According to the forum thread on SQLite indexes, what do many other RDBMSes store in the index in place of the table's primary key?

TEXT SECTION
....................
The engine only needs to look up ONE BTREE to obtain both fields it needs to give the result.

Why this is not always feasible:

- The Index costs extra space (it matters if your DB has millions of rows)
- A small bit of extra cycles when inserting (it has to insert new rows into the table and also into every index you have on that table).

That said, it makes look-ups lightning-fast.

As an aside, for a medium-sized normal DB that can wholly fit in memory, I doubt you would see much of a gain. Memory is already pretty speedy, it will be hard to see a difference in human time-scales between one and two look-ups of an in-memory DB.

Many optimizations are possible for an in-memory database.
SQLite uses the same data structure for on-disk and in-memory databases
to reduce complexity.

Could an index use a "direct pointer" for an on-disk database?  Yes it could.
And in fact many other RDBMSes work this way.  Instead of storing
the primary key of the table in the index, they store an offset into the disk
file that holds the main table, thus avoiding the second b-tree search.

The problem with storing a pointer rather than the record primary key in the
index is this: if the main table is reorganized in any way, such as being
vacuumed or compacted or if a record simply moves around to keep
a [clustered index][1] in balance,
all corresponding index entries need to be updated too.

[1]: https://en.wikipedia.org/wiki/Database_index#Clustered

Notice however, that this does not reduce your _asymptotic_ access time.
Doing an indexed lookup is O(NlogN) regardless of whether or not the index
stores a pointer or a primary key.  Any savings is but a constant
factor, and it turns out that constant is small, since the fan-out on
the table is usually large and the extra search time for the table entry
is minimal.

So, yes, you could completely redesign the storage system of the database
in order to use different storage mechanisms for tables and indexes (thus
requiring different code paths, doubling the code and complexity) in order
to get a small constant improvement in indexed lookup time at the cost of a larger constant increase in rebalancing operations for clustered indexes.
That is a trade-off that many RDBMSes make.  But it won't be happening with
SQLite, because:

  1.  The current trade-off seems to work extremely well.

  2.  The need to move around table entries is greater when multiple tables
      and indexes are stored together in the same disk file, thus making
      the trade-off more extreme.

  3.  For the common case of a rowid table, storing a file offset rather than
      a rowid usually takes up more space, thus making the database slightly
      larger.

  4.  There really is a substantial increase in complexity and code size.

  5.  Making such a change would result an incompatible file-format.

> 5. [...] incompatible file-format

Isn't that moot, since this thread is about *in-memory* DBs?
....................
INFORMATION SUPPLIED
According to PET-OMat-S (machine-learned potential), hexagonal SiC in P63/mmc has an energy per atom referenced to the P3m1 structure of 786.2 meV atom⁻¹.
....................
FINAL ANSWER
An offset into the disk file that holds the main table.